Directions: How many lines in the records below contain the word "Within"? Answer with the number alone.

□ □ □

Computed values

NiCeN (space group P4_2/mmc) by r²SCAN => maximum local moment m_max 0.71 μ_B, saturation magnetic polarisation J_s 0.00 T, absolute value of the spin polarization at E_F 0.0 %, energy by which FM order is favored over the best competing order -9 meV per magnetic atom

First-principles data

Within LDA, B2 YMg is found to have a bulk modulus B of 46 GPa. Measurements on it find a bulk modulus of 42 GPa (Voigt average from measured stiffnesses).
CrAs (Pnma, #62) was studied in RPBE, where its bulk modulus B equals 75 GPa.
GdVO4 (I41/amd) was studied in r2SCAN+rVV10, where its bulk modulus B equals 139 GPa. When it is measured, the bulk modulus is 114.6 GPa (powder, ultrasonic measurements).
Within optB88-vdW, under hydrostatic pressure, ilmenite (FeTiO3) is found to have a bulk modulus B of 190 GPa. In experiments on it, the bulk modulus is 177 GPa (ilmenite, single crystal, isothermal, K' assumed 4, diamond anvil cell XRD).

| compound | space group | method | result |
|---|---|---|---|
| Zr₂MnPt₃Si₄ | P4̄m2, No. 115 | DFT-r2SCAN | N(EF) with SOC 0.36 per eV per atom; E_coh (SOC) 5.75 eV atom⁻¹ |
| Fr₂PbTe₂ | Ibam, No. 72 | r2SCAN+rVV10 | hull distance 0.0 meV per atom; density 5.87 g cm⁻³; E_form (SOC) -0.888 eV atom⁻¹ |
| MoCr₃ | Fm3̄m, No. 225 | DFT-r2SCAN | L* value 82; CIELAB a* -1; CIELAB b* (+ yellow, − blue) 0.00; CIELAB chroma C* 1 |
| RuBrCl2 | Ama2 | r2SCAN+rVV10 | m(Ru) 0.22 μ_B; m(Br) 0.03 μ_B |
| Tl₂YGaCl₆ | R3̄, No. 148 | r2SCAN with spin–orbit coupling | VB spin splitting 0.00 meV; spin-splitting coefficient αVB 0.00 eV Å; conduction-band spin splitting Δc 0.00 meV; SOC-induced spin-splitting parameter α (conduction band) 0.00 eV Å |
| NaZn(CO₃)(OH) | Pc, No. 7 | DFT-r2SCAN | electron m* at 30° relative to [101̄] 0.48 m_0; electron effective mass along [010] 0.54 m_0; electron m* at 20° relative to [101] 0.58 m_0 |
| TlUH₂Br₈ | P1̄, No. 2 | r2SCAN+rVV10 shifted to the HSE06 gap | n(589 nm) at 35° from c 1.95; principal refractive index at 589 nm (33° from a) 2.01; refractive index at 589 nm nearly normal to the ac plane 2.05 |
| RbK₂AcI₆ | R3, No. 146 | r2SCAN+rVV10 | hull distance 73 meV per atom; crystal binding energy relative to isolated atoms 3.23 eV atom⁻¹; density 3.78 g cm⁻³; E_form (SOC) -1.690 eV atom⁻¹ |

□ □ □

Solution for this task: 2